Full error: https://gist.github.com/davidberard98/e5054d628c0855cb560837600cd35399

This is my best effort at a minimal repro, but it fails with a different error.

import torch
import torchdynamo

import logging
torchdynamo.config.verbose = True
torchdynamo.config.log_level = logging.DEBUG

class CustomObject:
    def __init__(self, a, b, c):
        self.a = a
        self.b = b
        self.c = c

class MyModule(torch.nn.Module):
    def __init__(self, rand):
        self.rand = rand

    def forward(self, x, y, obj):
        return CustomObject(
            x+y*obj.a,
            (x+y).relu() - obj.b,
            (x+y).sin() * self.rand + obj.c,
        )

# simulate the fact that is_allowed(DistributedDataParallel) returns true
torchdynamo.allow_in_graph(MyModule)

mod = MyModule(torch.rand((10, 10), device='cuda'))
x, y = [torch.rand((10, 10), device='cuda') for _ in range(2)]

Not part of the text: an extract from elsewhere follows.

or 70% of its mean size."}, "HCHO": {"reaction": "HCHO(g) → 1/2 CO2(g) + 1/2 CH4(g)", "electronic energy, and free energy at 200, 300 and 400 °C with each gas at 1 bar, in eV": {"rev-vdW-DF2": [-1.35, -1.21, -1.19, -1.17], "r²SCAN+rVV10": [-1.45, -1.31, -1.29, -1.28], "optB88-vdW": [-1.33, -1.19, -1.17, -1.15], "RPBE": [-1.36, -1.22, -1.21, -1.19]}, "agreement": "The functionals agree on the sign at 300 °C, where they differ by up to 0.12 eV, or 10% of its mean size."}}, "decomposition_in_the_gas": {"method": "Single points in Gaussian bases in our DFT code, on PBE0-D3(BJ) structures, for the single steps that a search with the learned potential OrbMol-v2 found likeliest. Saddles have transition-state theory's rates, and bonds that break without one a ceiling, from rejoining at every collision. The rates are for 10 Pa of the vapour in 100 Pa of N2, and are forward ones alone, so less is lost where the products rejoin. Surfaces, chains and routes of several steps aren't counted, and can be far faster. Against 5 measured rates of silanes' and aluminium alkyls' eliminations at high pressure, the rates were off by a mean factor of 18.1 in ωB97M-V, 19.8 in PBE0-D3(BJ) and 86.0 in r²SCAN-D4. As free-energy barriers, in ωB97M-V, 8 differences between them of over 0.2 eV (0.68 on average) were 29% off, and 100% had the right sign. So ωB97M-V missed our pass mark (tenfold, with differences under 50% off and 85% right in sign). No transition metal's rate was checked, nor the slowing at low pressure. These rates aren't in the simulation.", "IrCl(CO)3": {"fastest_at_400_°C": "IrCl(CO)3 → IrCl(CO)2 + CO", "log10 of a ceiling on the calculated channels' forward rate per second at 200, 300 and 400 °C": {"ωB97M-V": [0.7, 2.7, 3.9], "PBE0-D3(BJ)": [-0.1, 2.1, 3.5], "r²SCAN-D4": [0.0, 2.2, 3.6], "ωB97M(2)": [0.2, 2.4, 3.7], "CCSD(T)": [1.0, 2.9, 4.1]}}, "HCHO": {"fastest_at_400_°C": "HCHO → CO + H2", "log10 of the calculated channels' forward rate per second at 200, 300 and 400 °C": {"ωB97M-V": [-27.2, -20.6, -16.0], "PBE0-D3(BJ)": [-26.6, -20.1, -15.5], "r²SCAN-D4": [-25.1, -18.9, -14.5], "ωB97M(2)": [-28.1, -21.3, -16.5], "CCSD(T)": [-27.1, -20.5, -15.9]}}}}, "simulated_growth": {"about": "Simulated every 25 °C. Growth is the metal's atoms a nm² in the last cycle, and counts from 0.15. It's unlimited, as in chemical vapour deposition, if it's over 30 or if a dose of the precursor by itself still deposits over a quarter as much after 200 to 1,600 s of it, on the shared steps, which lack any traps that this cycle's add. That deposit may then still be changing, by tenfold or more. What one reactant deposits otherwise is named at about that share, and etching is a net loss of the metal. Such rates assume an endless supply of gas. Self-limited growth needn't be saturated, since the cycle may clear the residues that stop a reactant by itself: in one such cycle, a tenfold dose of Al(CH3)3 gave 2 to 7 times as much Al at 300 to 500 °C. A window is where growth is self-limited, the metal's share of the deposit is within 9 at.% of the film's, the precursor doesn't go on depositing with its residues, and no foreign solid is named. One is named only if it's favoured at the end of every dose (in unlimited growth, of the precursor's), among the elements and the incomplete set of compounds, nearly all binary, that were calculated. The face also has to hold over one atom a nm² of each of its foreign elements, even if only in whole ligands, so a solid may be favoured within a window too. Of several, the one that gains most for each of its atoms is named, though another may be more stable. That test can rest on a trace of adatoms, whose chemical potential is numerically unsure by 0.3 eV or more, and which may be far too few for that solid to grow. All four functionals put every checked deposition from a halide, a carbonyl or RuO4 too far uphill, by about half of its enthalpy's mean size, so a lack of growth, or etching, may be false even where they agree.", "doubt": "The precursor's carbon has no sink in the model's main runs, so any that stays shuts the face, and limits the growth by assumption. A lack of deposition by the precursor alone, or a window's upper end, is therefore no sign that it's stable. In the other limit, if its carbon can also become graphite with no barrier, which may be too easy, the precursor alone first goes on depositing at 200 °C in rev-vdW-DF2. Only bare C atoms and chains become graphite, so any other fragments can jam the face, and delay that by over 100 K. IrCl3 (which is assumed to be as volatile as IrI3) leaves as fast as its vapour pressure in the model allows at 525 to 650 °C in rev-vdW-DF2; 575 to 650 °C in r²SCAN+rVV10; 550 to 650 °C in optB88-vdW. That rate is an upper bound, and the pressure can be several powers of ten off, so any etching, onset or end of growth there is unsure.", "rev-vdW-DF2": {"outcomes": {"50 to 100 °C": "no growth of Ir, with solid C favoured", "125 °C": "self-limited growth, with solid C favoured", "150 to 225 °C": "self-limited growth", "250 to 425 °C": "unlimited growth", "450 to 650 °C": "unlimited growth, with solid C favoured"}, "°C": [100, 150, 200, 250, 300, 350, 400], "Ir in a cycle": [0.013, 4.5, 6.9, 10, 46, 350, 2200], "Ir from the precursor alone, with no sink for its carbon": [0.019, 0, 0.16, 3.2, 39, 340, 2200], "Ir from the precursor alone, if its residues can form solids, and its carbon graphite, with no barrier": [0.019, 0, 0.16, 3.2, 39, 340, 2200], "C left in broken ligands by its first dose": [0, 0, 0, 0, 0, 0, 0], "at_100_°C_where_the_cycles_give_no_growth": {"left_on_each_nm2": {"CO*": 9.4, "H*": 0.15}, "most_limiting_step": "IrCl* → Ir* + Cl*, in the dose and purge of IrCl(CO)3. Its barrier on the bare face is 1.10 eV. Made ten times faster both ways, it raises the growth a few cycles later from 0.013 to 0.092, the most of 14 tried that pile up no residue. Over the last 20 of 200 more cycles the mean growth is 0.092 with that haste, and 0.013 without. It makes a bare adatom, which real growth may not need."}}, "r²SCAN+rVV10": {"outcomes": {"50 to 125 °C": "no growth of Ir, with solid C favoured", "150 to 175 °C": "self-limited growth, with solid C favoured", "200 to 275 °C": "self-limited growth", "300 to 575 °C": "unlimited growth", "600 to 650 °C": "unlimited growth, with solid C favoured"}, "°C": [100, 150, 200, 250, 300, 350, 400], "Ir in a cycle": [0, 0.51, 6.8, 7.0, 9.6, 33, 200], "Ir from the precursor alone, with no sink for its carbon": [0.021, 0, 0.0071, 0.16, 2.5, 26, 190], "Ir from the precursor alone, if its residues can form solids, and its carbon graphite, with no barrier": [0.021, 0, 0.0071, 0.16, 2.5, 26, 190], "C left in broken ligands by its first dose": [0, 0, 0, 0, 0, 0, 0], "at_125_°C_where_the_cycles_give_no_growth": {"left_on_each_nm2": {"CO*": 10, "H*": 1.7}, "most_limiting_step": "CO* → CO(g), in the dose and purge of HCHO. Its barrier on the bare face is 2.43 eV. Made ten times faster both ways, it raises the growth a few cycles later from 0.021 to 0.14, the most of 14 tried that pile up no residue. Over the last 20 of 200 more cycles the mean growth is 0.14 with that haste, and 0.021 without."}}, "optB88-vdW": {"outcomes": {"50 to 100 °C": "no growth of Ir, with solid C favoured", "125 °C": "self-limited growth, with solid C favoured", "150 to 250 °C": "self-limited growth", "275 to 375 °C": "unlimited growth", "400 to 650 °C": "unlimited growth, with solid C favoured"}, "°C": [100, 150, 200, 250, 300, 350, 400], "Ir in a cycle": [0.038, 5.1, 6.9, 12, 41, 300, 1800], "Ir from the precursor alone, with no sink for its carbon": [0.029, 0, 0.14, 2.8, 34, 300, 2000], "Ir from the precursor alone, if its residues can form solids, and its carbon graphite, with no barrier": [0.029, 0, 0.14, 2.8, 34, 300, 2000], "C left in broken ligands by its first dose": [0, 0, 0, 0, 0, 0, 0], "at_100_°C_where_the_cycles_give_no_growth": {"left_on_each_nm2": {"CO*": 9.1}, "most_limiting_step": "IrCl* → Ir* + Cl*, in the dose and purge of IrCl(CO)3. Its barrier on the bare face is 1.09 eV. Made ten times faster both ways, it raises the growth a few cycles later from 0.038 to 0.28, the most of 11 tried that pile up no residue. Over the last 20 of 200 more cycles the mean growth is 0.28 with that haste, and 0.038 without. It makes a bare adatom, which real growth may not need."}}, "RPBE": {"outcomes": {"50 to 175 °C": "no growth of Ir", "200 to 650 °C": "unlimited growth"}, "°C": [100, 150, 200, 250, 300, 350, 400], "Ir in a cycle": [0, 0.0069, 0.4, 5.5, 19, 120, 700], "Ir from the precursor alone, with no sink for its carbon": [0, 0, 0.13, 2.8, 19, 120, 700], "Ir from the precursor alone, if its residues can form solids, and its carbon graphite, with no barrier": [0, 0, 0.13, 2.8, 19, 120, 700], "C left in broken ligands by its first dose": [0, 0, 0, 0, 0, 0, 0], "at_175_°C_where_the_cycles_give_no_growth": {"left_on_each_nm2": {"IrCl*": 5.5}, "most_limiting_step": "IrCl* → Ir* + Cl*, in the dose and purge of HCHO. Its barrier on the bare face is 1.41 eV. Made ten times faster both ways, it raises the growth a few cycles later from 0.059 to 0.55, the most of 15 tried that pile up no residue. Over the last 20 of 200 more cycles the mean growth is 0.55 with that haste, and 0.059 without. It makes a bare adatom, which real growth may not need."}}, "rev-vdW-DF2, if every adsorbate crowds every other": {"50 to 100 °C": "no growth of Ir, with solid C favoured", "125 °C": "self-limited growth, with solid C favoured", "150 to 225 °C": "self-limited growth", "250 to 425 °C": "unlimited growth", "450 to 650 °C": "unlimited growth, with solid C favoured"}, "rev-vdW-DF2, if a metal atom can join or leave the film with one halogen, as at a kink": {"50 °C": "no growth of Ir, with solid C favoured", "75 to 100 °C": "self-limited growth, with solid C favoured", "125 °C": "self-limited growth", "150 to 425 °C": "unlimited growth", "450 to 650 °C": "unlimited growth, with solid C favoured"}}, "one_simulated_cycle": {"about": "Cycle 3 of rev-vdW-DF2's simulation at 200 °C, on each nm². Only the largest amounts are given.", "doses": [{"dose": "IrCl(CO)3", "gases_given_off_less_taken_up": {"CO(g)": 38, "IrCl(CO)3(g)": -10, "Cl2(g)": 0.019}, "left_after_its_purge": {"IrCl3*": 3.3, "Cl*": 0.19}}, {"dose": "HCHO", "gases_given_off_less_taken_up": {"HCHO(g)": -10000, "H2(g)": 10000, "CO(g)": 10000, "HCl(g)": 6.8, "IrCl(CO)3(g)": 3.3}, "left_after_its_purge": {"CO*": 7.5}}]}, "simulated_window_up_to_400_°C": {"rev-vdW-DF2": "150 to 225 °C", "r²SCAN+rVV10": "200 to 275 °C", "optB88-vdW": "150 to 250 °C", "RPBE": "none", "agreement": "The functionals disagree on whether there is one.", "rev-vdW-DF2, if every adsorbate crowds every other": "150 to 225 °C", "rev-vdW-DF2, if a metal atom can join or leave the film with one halogen, as at a kink": "125 °C", "what the precursor's own deposition leaves of each window if its carbon can also become graphite with no barrier": {"rev-vdW-DF2": "150 to 225 °C", "r²SCAN+rVV10": "200 to 275 °C", "optB88-vdW": "150 to 250 °C"}, "solids_within_a_cycle": "At 200 °C rev-vdW-DF2 favours solid C after HCHO, by 0.39 eV an atom. The model keeps such atoms on top, for another dose to remove, so a real film may be less pure, or that solid.", "self-limited growth, without the window's other conditions": {"rev-vdW-DF2": "125 to 225 °C", "r²SCAN+rVV10": "150 to 275 °C", "optB88-vdW": "125 to 250 °C", "RPBE": "none"}}}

obj = CustomObject(*[torch.rand((10, 10), device='cuda') for _ in range(3)])
args = [x, y, obj]

@torchdynamo.optimize("inductor")
def fn(args):
    return mod(*args)

fn(args)
wconstab commented 2 years ago

cc @anijain2305 @xuzhao9 - i recall having to handle the non-standard outputs from bert at the benchmark layer, but, i don't remember having to deal with handling them in the dynamo/fx layer. are we just calling/compiling the model differently now such that this shows up, or has something regressed?

yanboliang commented 2 years ago

@davidberard98 For your minimal repro, the error is because you missed super().__init__() in MyModule's constructor function. Adding that makes it work well.

anijain2305 commented 2 years ago

Can we close this one @davidberard98 ?

davidberard98 commented 2 years ago

Yes, I think this is not an issue now.